Have you ever caused a global outage?

3 pointsposted 10 hours ago
by soychai

1 Comments

soychai

10 hours ago

I run the web series Humans of Reliability, and in our most recent episode I interviewed Chris Ferraro (VP of Platform Eng at Garner Health), and he talked about the time he caused a global outage at Microsoft.

Here's a (slightly condensed) retelling of his story:

I'm one of three people (at least that I know) who’ve brought Microsoft down globally. We were making a group policy change, two of us at the same time. There was a bug in the software and voila—nobody cares exactly how it happened, it just happened. We were completely down for 15 minutes. Fortunately, one of my engineering partners Jason Hughes and I had put in some reliability tooling right before this particular change we made and we were alerted promptly. But it was still a global outage, and there’s really no “good” or “short” global outage, especially at Microsoft’s scale. I'm not gonna blow any sunshine up anybody here. We were able to respond quickly and bring Microsoft back up quickly, but it was a bad day.

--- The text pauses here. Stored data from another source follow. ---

Estimates, from a fitted model

For each compound: ML-estimated fundamental gap [electron volts]; ML-estimated thermal conductivity [W/(m K)]
LiYbS2, 2.70 2.70
Mg0.93Zn1.9007Ni0.1213Ga0.048O3, 3.72 10.6
Na(CoCl)2, 1.90 1.87
Sr3Nd2Y4O12, 5.31 2.01
CoNiP2O7, 4.00 3.73
CeCu0.75Ag0.25O2, 2.56 2.66
LaZrO4, 4.85 2.81
KTbTe2, 2.23 1.85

Values estimated by a neural network for possibly hypothetical materials

* triclinic C<sub>8</sub>H<sub>8</sub>Ag<sub>2</sub>N<sub>6</sub>O<sub>11</sub>Mg (P-1): ML-r²SCAN r2SCAN gap without the coupling 2.73 eV
* orthorhombic K<sub>6</sub>SO<sub>12</sub> (Pmn2<sub>1</sub>): ML-r²SCAN r2SCAN gap without the coupling 2.53 eV
* Ni6Te6P2O25 (P21/c): ML-r²SCAN r2SCAN gap without the coupling 1.84 eV
* triclinic C<sub>12</sub>H<sub>8</sub>IN<sub>3</sub> (P-1): ML-r²SCAN r2SCAN gap without the coupling 2.38 eV
* triclinic AlGaMgTe<sub>2</sub>Se<sub>2</sub> (P1): ML-r²SCAN r2SCAN gap without the coupling 2.23 eV
* monoclinic InLiAs<sub>2</sub>Se<sub>7</sub> (C2): ML-r²SCAN r2SCAN gap without the coupling 1.14 eV
* rhombohedral CaCdLi<sub>2</sub>Br<sub>6</sub> (R3): ML-r²SCAN r2SCAN gap without the coupling 3.94 eV
* trigonal Al<sub>2</sub>MgSi<sub>4</sub>C<sub>6</sub> (P-3m1): ML-r²SCAN r2SCAN gap without the coupling 1.77 eV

Ag5Cr2F12 [C2/m] | ML-r2SCAN meta-GGA | effective mass of electrons: 6.7 m₀
TiCu3Si2O9 [Pnma] | ML-r²SCAN+U | effective mass of electrons: 17.1 m₀
Be2Zn2AsP3 [C2] | ML-HSE06 with spin-orbit coupling where it matters, over all directions | effective mass of electrons: 0.37 m₀
Ca3Sc2O6 [I4/mmm] | ML-r2SCAN meta-GGA | effective mass of electrons: 1.15 m₀
Y3Sc9Sn2O24 [P-4m2] | ML-r2SCAN meta-GGA | effective mass of electrons: 3.7 m₀
Bi2HgTe4 [R-3m] | ML-r²SCAN+rVV10 | effective mass of electrons: 0.186 m₀
Mg3SeO6 [R-3] | ML-r2SCAN meta-GGA | effective mass of electrons: 0.56 m₀
YK3Se3 [R-3] | ML-r2SCAN meta-GGA | effective mass of electrons: 0.93 m₀
LaInSe3 [Cmcm] | ML-r²SCAN+rVV10 | effective mass of electrons: 0.33 m₀
FrKPaPbBr2Cl7 [C2] | ML-r²SCAN+rVV10 | effective mass of electrons: 39 m₀
Rb6CaCl8 [R-3] | ML-r²SCAN+rVV10 | effective mass of electrons: 0.47 m₀
YAsO3 [R3m] | ML-r2SCAN meta-GGA | effective mass of electrons: 0.91 m₀
Pb2PtO4 [Pbam] | ML-r2SCAN meta-GGA | effective mass of electrons: 0.64 m₀
Sr2NiPaO6 [C2/m] | ML-r²SCAN+U | effective mass of electrons: 1.68 m₀
NiTiUO6 [P312] | ML-r2SCAN meta-GGA | effective mass of electrons: 15.8 m₀
CuZnVS4 [P21/m] | ML-r²SCAN+rVV10 | effective mass of electrons: 1.95 m₀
| Compound | Theory | Remark | φBn [eV] |
|---|---|---|---|
| YSi2 (001) (I41/amd) contact on FeAlS2 (101) (I-42d) | ML-r²SCAN+rVV10 with HSE06 band edges | this method failed a lab check | 1.02 |
| P4/mmm Ba2Nb5O9(001) on Pna21 BeGeN2(010), fit 2 | ML-r²SCAN+rVV10 with HSE06 band edges | this method failed a lab check | 2.30 |
| Ba2Nb5O9 (001) (P4/mmm) contact on CdCN2 (11-20) (R-3m) | ML-r²SCAN+rVV10 with HSE06 band edges | this method failed a lab check | 1.21 |
| In (101) (I4/mmm) contact on Ge2Sb2Te5 (0001) (P-3m1), lattice match 2 | ML-r²SCAN+rVV10 with HSE06 band edges | this method failed a lab check | -0.08 |
| TaN (11-20) (P-6m2) contact on SrCaSn (001) (Pnma) | ML-r²SCAN+rVV10 with HSE06 band edges | this method failed a lab check | 0.52 |
| P-31m Ta2As(10-10) on Ia-3 In2O3(100) | ML-r²SCAN+rVV10 with HSE06 band edges | this method failed a lab check | -0.53 |
| Co (10-10) (P63/mmc) contact on Cs2P3 (001) (Fmmm) | ML-r²SCAN+rVV10 with HSE06 band edges | this method failed a lab check | 1.36 |
| R-3m Sb(01-15) on Pnma LaScO3(001) | ML-r²SCAN+rVV10 with HSE06 band edges | this method failed a lab check | 2.99 |
| AlB2 (10-12) (P6/mmm) contact on BaHfN2 (001) (P4/nmm) | ML-r²SCAN+rVV10 with HSE06 band edges | this method failed a lab check | 1.64 |
| Ag (100) (Fm-3m) contact on WSe2 (0001) (P63/mmc) | ML-r²SCAN+rVV10 with HSE06 band edges | this method failed a lab check | 0.44 |
| Ir (111) (Fm-3m) contact on GeTe (100) (Fm-3m) | ML-r²SCAN+rVV10 with HSE06 band edges | this method failed a lab check | 0.34 |
| Ag (111) (Fm-3m) contact on PbSb2O6 (10-12) (P-31m) | ML-r²SCAN+rVV10 with HSE06 band edges | this method failed a lab check | 1.12 |
| HfB2 (10-11) (P6/mmm) contact on MgI2 (0001) (P-3m1) | ML-r²SCAN+rVV10 with HSE06 band edges | this method failed a lab check | 1.14 |
| C2/m CoGe(110) on P63/mmc AgCoO2(0001) | ML-r²SCAN+rVV10 with HSE06 band edges | this method failed a lab check | 1.57 |
| As (0001) (R-3m) contact on CaF2 (111) (Fm-3m) | ML-r²SCAN+rVV10 with HSE06 band edges | this method failed a lab check | 4.19 |
| Fm-3m TiC(100) on Pnma YScO3(001) | ML-r²SCAN+rVV10 with HSE06 band edges | this method failed a lab check | 3.35 |
| P42/mnm IrO2(110) on Pnma Na2S5(011), fit 3 | ML-r²SCAN+rVV10 with HSE06 band edges | this method failed a lab check | 1.97 |
| Fm-3m Al(111) on I-42d CaGeN2(110) | ML-r²SCAN+rVV10 with HSE06 band edges | this method failed a lab check | 1.76 |
| AcH2 (110) (Fm-3m) contact on BAs (110) (F-43m) | ML-r²SCAN+rVV10 with HSE06 band edges | this method failed a lab check | 1.16 |
| YGe3 (021) (Cmcm) contact on AgGaS2 (101) (I-42d) | ML-r²SCAN+rVV10 with HSE06 band edges | this method failed a lab check | 0.84 |
| Fm-3m Au(100) on Pnma ThS2(001) | ML-r²SCAN+rVV10 with HSE06 band edges | this method failed a lab check | 0.52 |
| ZrB2 (0001) (P6/mmm) contact on LiZnP (110) (F-43m) | ML-r²SCAN+rVV10 with HSE06 band edges | this method failed a lab check | 0.63 |
| P63/mmc La(0001) on R-3m Bi2Se3(0001) | ML-r²SCAN+rVV10 with HSE06 band edges | this method failed a lab check | -0.61 |
| LaPd3 (111) (Pm-3m) contact on K2Te (111) (Fm-3m) | ML-r²SCAN+rVV10 with HSE06 band edges | this method failed a lab check | 0.32 |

I sat through the postmortem, and that was memorable to say the least. I've never had that many people in a room who are all concerned about what I was about to say. I think it's probably the most formative event in my life when it comes to being able to manage through chaos and adversity, and now being able to really be there for engineers when things go wrong—because they will. It showed me how we can all come together in those moments and make the situation better, not worse. But it definitely was the only moment in my career I ever thought “shoot, should I just walk out the door right now?”

The thing that kept me coming back, at least in the immediate sense, was curiosity. I kept thinking “How the F did that happen?” I went home and tried to recreate it. It didn't work. But I was like, the only thing that was anomalous was this one thing, so I was able to go back to the lab and keep trying to figure it out. Thank you to my managers for allowing me to have that crack at it, because I think I would have gone insane without it, but I went back. I found the thing that I thought was anomalous. I kept going back and I tested in the lab and we nailed it. So initially, it was just this burning curiosity, but long term—man, problem solving is fun. That’s sort of what life is about, it’s the reason why I was an engineer in the first place.

In that moment, I also had an engineering manager at Microsoft who gave me some feedback, and he chose such a harsh moment and delivery in doing so. I viscerally remember it. But that lesson came to fruition when I was a CTO at a Crypto startup. One of my engineers brought down prod by making a change to dev—and everybody knows environmental separation, we all say it's this golden way—but we never do it right the first time. Anyway, this happened to this engineer and I just looked at him and I remembered what that felt like, and that I could make it better or I could make it worse. So I said, “Hey, you brought down a crypto startup with no customers. We're gonna survive. I'm here. I brought down Microsoft globally. Let's push through. Don't worry. All your friends right now, they're just upset they got to work the weekend, they're not upset with you. We're gonna get through it. You're a great engineer. Let’s play on.”